Net farm income took a 29 percent hit last year, dropping to the lowest level since the 1980s and putting many farmers under “tight budget constraints,” Keith Collins said at the 79th annual Agricultural Outlook Forum in Arlington, Va. Net cash income was down 22 percent.
USDA projections are that net cash income will be up in 2003, he says, but if government payments to farmers are excluded, the numbers will be basically flat when higher production costs are factored in.
Additionally, the slow pace in signups for farm programs last year resulted in over $4 billion in payments to farmers being shifted from 2002 to 2003, Collins says.
As a result, more farmers had to extend loans, and the impact was felt throughout the agricultural sector, with fewer purchases of machinery and other farm goods. However, farm banks remained in “good, sound condition” and the value of assets held by U.S. farmers continued to grow.
The tight financial situation for farmers was eased somewhat, Collins says, by the fact that three of every four farm households now earn a significant portion of their income from off-farm employment.
The 10 percent of large U.S. farms that are responsible for two-thirds of all farm production continued to show above average returns.
The “big killer” in last year’s dismal farm income picture, he says, was the livestock sector, which was down $10.5 billion.

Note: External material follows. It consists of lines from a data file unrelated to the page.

formula	space group	case	functional	remark	result	experiment
tetragonal CdInGaGeN₄	I4̄	uniaxial [100] strain of -1%	hybrid DFT (HSE06)	-	lattice parameter c 9.040 angstrom; calculated density 6.737 g/cm3; mean distance to the closest neighbouring atom 1.958 angstrom; minimum first-shell distance around N 1.861 angstrom; longest N bond length in the first coordination shell 2.247 angstrom; average transverse strain 0.403 %	-
hexagonal TiAuAl	P6₃/mmc	(101̄0) biaxial strain, ε = -1.5%	DFT (r2SCAN)	-	lattice parameter c 5.668 angstrom; calculated density 9.447 g/cm3; mean distance to the closest neighbouring atom 2.636 angstrom; minimum first-shell distance around Al 2.537 angstrom; longest Al bond length in the first coordination shell 2.947 angstrom; strain perpendicular to the (101̄0) plane 1.231 %	unstrained TiAuAl (InNi2 type, P63/mmc): a = 4.407, c = 5.829 Å (annealed at 500 C, quenched, X-ray powder diffraction)
hexagonal Bi₂Ge₃O₉	P6₃/m	(112̄0) biaxial strain, ε = -2.4%	r²SCAN+D3(BJ)	-	lattice parameter c 9.617 angstrom; calculated density 6.496 g/cm3; mean distance to the closest neighbouring atom 1.792 angstrom; minimum first-shell distance around O 1.723 angstrom; longest O bond length in the first coordination shell 1.790 angstrom; strain perpendicular to the (112̄0) plane 1.338 %	unstrained Bi2Ge3O9 (P63/m): a = 7.006, c = 9.786 Å (diffraction)
rhombohedral barium hexafluoroiridate(IV) (BaIrF₆)	R3̄m	uniaxial [112̄0] strain of -3%	DFT (r2SCAN)	-	lattice parameter c 7.302 angstrom; calculated density 6.322 g/cm3; mean distance to the closest neighbouring atom 2.047 angstrom; minimum first-shell distance around Ir 1.940 angstrom; longest Ir bond length in the first coordination shell 1.958 angstrom; average transverse strain 1.139 %	-
tetragonal Sr₂Pd₃CuBi₄	P4̄m2	uniaxial [100] strain of -2.4%	DFT (r2SCAN)	-	lattice parameter c 11.26 angstrom; calculated density 9.165 g/cm3; mean distance to the closest neighbouring atom 2.898 angstrom; minimum first-shell distance around Pd 2.712 angstrom; longest Pd bond length in the first coordination shell 2.807 angstrom; average transverse strain 0.940 %	-
hexagonal Nb₂NiAl₃	P6₃/mmc	(101̄0) biaxial strain, ε = -1.2%	DFT (r2SCAN)	-	lattice parameter c 7.694 angstrom; calculated density 6.217 g/cm3; mean distance to the closest neighbouring atom 2.543 angstrom; minimum first-shell distance around Ni 2.426 angstrom; longest Ni bond length in the first coordination shell 2.438 angstrom; strain perpendicular to the (101̄0) plane 0.645 %	-
rhombohedral perovskite potassium niobate	-	(101̄0) biaxial strain, ε = -1%	DFT (PBEsol)	-	lattice parameter c 6.875 angstrom; calculated density 4.703 g/cm3; mean distance to the closest neighbouring atom 2.070 angstrom; minimum first-shell distance around O 1.875 angstrom; longest O bond length in the first coordination shell 2.166 angstrom; strain perpendicular to the (101̄0) plane 1.113 %	unstrained KNbO3 (rhombic, Amm2): density 4.64 g/cm³
tetragonal AgCdHgBSe₄	I4̄	uniaxial [100] strain of +2%	hybrid DFT (HSE06)	-	lattice parameter c 11.42 angstrom; calculated density 6.438 g/cm3; mean distance to the closest neighbouring atom 2.301 angstrom; minimum first-shell distance around Cd 2.655 angstrom; longest Cd bond length in the first coordination shell 2.656 angstrom; average transverse strain -0.760 %	-
COS	R3m	-1% biaxial strain in the (10-10) plane	HSE06+D3	-	lattice parameter c 5.825 angstrom; calculated density 1.473 g/cm3; mean distance to the closest neighbouring atom 1.290 angstrom; minimum first-shell distance around S 1.546 angstrom; longest S bond length in the first coordination shell 1.546 angstrom	unstrained COS (F0_2, R3m): a = 6.21, c = 5.87 Å (below 135 K)
β-beryllium oxide	-	(100) biaxial strain, ε = +1%	hybrid DFT (HSE06)	-	lattice parameter c 2.706 angstrom; calculated density 2.892 g/cm3; mean distance to the closest neighbouring atom 1.623 angstrom; minimum first-shell distance around O 1.623 angstrom; longest O bond length in the first coordination shell 1.677 angstrom; strain perpendicular to the (100) plane -0.696 %	unstrained BeO (P42/mnm): a = 4.75, c = 2.47 Å (diffraction); unstrained BeO (beta, tetragonal, P42/mnm): density 2.69 g/cm³
rhombohedral Sb₃Se₄	R3̄m	uniaxial [112̄0] strain of -3.6%	r²SCAN+D3(BJ)	-	lattice parameter c 37.75 angstrom; calculated density 5.883 g/cm3; mean distance to the closest neighbouring atom 2.769 angstrom; minimum first-shell distance around Sb 2.694 angstrom; longest Sb bond length in the first coordination shell 3.159 angstrom; average transverse strain 2.825 %	-
tetragonal IrWO₄	I4₁md	uniaxial [100] strain of -0.8%	DFT (r2SCAN)	-	lattice parameter c 6.349 angstrom; calculated density 10.94 g/cm3; mean distance to the closest neighbouring atom 1.959 angstrom; minimum first-shell distance around Ir 2.009 angstrom; longest Ir bond length in the first coordination shell 2.071 angstrom; average transverse strain 0.163 %	-
trigonal Ba₃CaSn₂O₉	P3̄m1	(101̄0) biaxial strain, ε = -2%	DFT (r2SCAN)	-	lattice parameter c 7.273 angstrom; calculated density 6.166 g/cm3; mean distance to the closest neighbouring atom 2.225 angstrom; minimum first-shell distance around Ba 2.919 angstrom; longest Ba bond length in the first coordination shell 3.070 angstrom; strain perpendicular to the (101̄0) plane 2.028 %	-
tetragonal titanium orthosilicate (TiSiO₄)	I4₁/a	uniaxial [110] strain of +4.5%	DFT (r2SCAN)	-	lattice parameter c 10.06 angstrom; calculated density 4.314 g/cm3; mean distance to the closest neighbouring atom 1.714 angstrom; minimum first-shell distance around Si 1.655 angstrom; longest Si bond length in the first coordination shell 1.675 angstrom; average transverse strain -1.601 %	-
rhombohedral Ca₃NiMnO₆	R3̄c	(112̄0) biaxial strain, ε = -1.2%	DFT (r2SCAN)	not the ground state	lattice parameter c 10.38 angstrom; calculated density 4.408 g/cm3; mean distance to the closest neighbouring atom 2.036 angstrom; minimum first-shell distance around Ni 2.101 angstrom; longest Ni bond length in the first coordination shell 2.118 angstrom; strain perpendicular to the (112̄0) plane 0.810 %	unstrained Ca3NiMnO6 (K4CdCl6 type, R-3c): a = 9.096, c = 10.567 Å
rhombohedral CuInSn₂O₆	R3	uniaxial [112̄0] strain of +2%	DFT (r2SCAN)	-	lattice parameter c 14.64 angstrom; calculated density 6.803 g/cm3; mean distance to the closest neighbouring atom 2.051 angstrom; minimum first-shell distance around In 2.136 angstrom; longest In bond length in the first coordination shell 2.305 angstrom; average transverse strain -0.713 %	-
Fe8S4TeSe3	I4mm	+1.2% uniaxial strain along [100]	r²SCAN+D3(BJ)	-	lattice parameter c 10.59 angstrom; calculated density 5.590 g/cm3; mean distance to the closest neighbouring atom 2.180 angstrom; minimum first-shell distance around Fe 2.125 angstrom; longest Fe bond length in the first coordination shell 2.600 angstrom; average transverse strain -0.459 %	-
LiCo2IO6	R3	+0.75% biaxial strain in the (10-10) plane	hybrid DFT (HSE06)	-	lattice parameter c 12.94 angstrom; calculated density 5.872 g/cm3; mean distance to the closest neighbouring atom 1.937 angstrom; minimum first-shell distance around Li 2.153 angstrom; longest Li bond length in the first coordination shell 2.209 angstrom; strain perpendicular to the (101̄0) plane -0.556 %	-
hexagonal nitrogen (N)	P6₃/mmc	(0001) biaxial strain, ε = -2%	HSE06+D3	doubtful: two programs disagree under rev-vdW-DF2	lattice parameter c 7.508 angstrom	unstrained N2 (hexagonal, P63/mmc): a = 4.03, c = 6.59 Å (39 K)
CaAu2Se2	P-3m1	-	DFT (r2SCAN)	doubtful	lattice parameter c 7.255 angstrom	-
rhombohedral MgCdSeTe	R3m	(101̄0) biaxial strain, ε = -1%	hybrid DFT (HSE06)	-	lattice parameter c 21.54 angstrom; calculated density 4.674 g/cm3; mean distance to the closest neighbouring atom 2.676 angstrom; minimum first-shell distance around Cd 2.655 angstrom; longest Cd bond length in the first coordination shell 2.780 angstrom; strain perpendicular to the (101̄0) plane 0.955 %	-
Nb3W3Ga2	R32	+1% biaxial strain in the (11-20) plane	DFT (r2SCAN)	-	lattice parameter c 8.809 angstrom; calculated density 12.31 g/cm3; mean distance to the closest neighbouring atom 2.605 angstrom; minimum first-shell distance around W 2.522 angstrom; longest W bond length in the first coordination shell 3.176 angstrom	-
trigonal thallium(I) selenide (Tl₂Se)	P3̄m1	-	DFT (r2SCAN)	doubtful	lattice parameter c 5.801 angstrom	-
rhombohedral Pb₄CdS₃Se₂	R3m	(112̄0) biaxial strain, ε = +1.5%	hybrid DFT (HSE06)	-	lattice parameter c 52.26 angstrom; calculated density 7.453 g/cm3; mean distance to the closest neighbouring atom 2.879 angstrom; minimum first-shell distance around Cd 2.775 angstrom; longest Cd bond length in the first coordination shell 3.272 angstrom; strain perpendicular to the (112̄0) plane -1.563 %	-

U.S. exports, which “fared reasonably well over the last couple of years, even with the global economic slowdown,” are projected to hit $57 billion this year, up from $53.3 billion last year.
The USDA’s baseline projections, which extend to 2012 and are based on a scenario of “no shocks” and current assumptions about U.S. and world economies, weather, etc., suggest that exports could reach the old record of $60 billion in 2005 and could hit $72 billion.
Weather will be a key factor shaping the near-term outlook for agriculture, Collins says.
Noting recent stronger prices for major commodities, he cautions, however, that rebounding yields and increased competition around the world will likely cause a pullback in prices.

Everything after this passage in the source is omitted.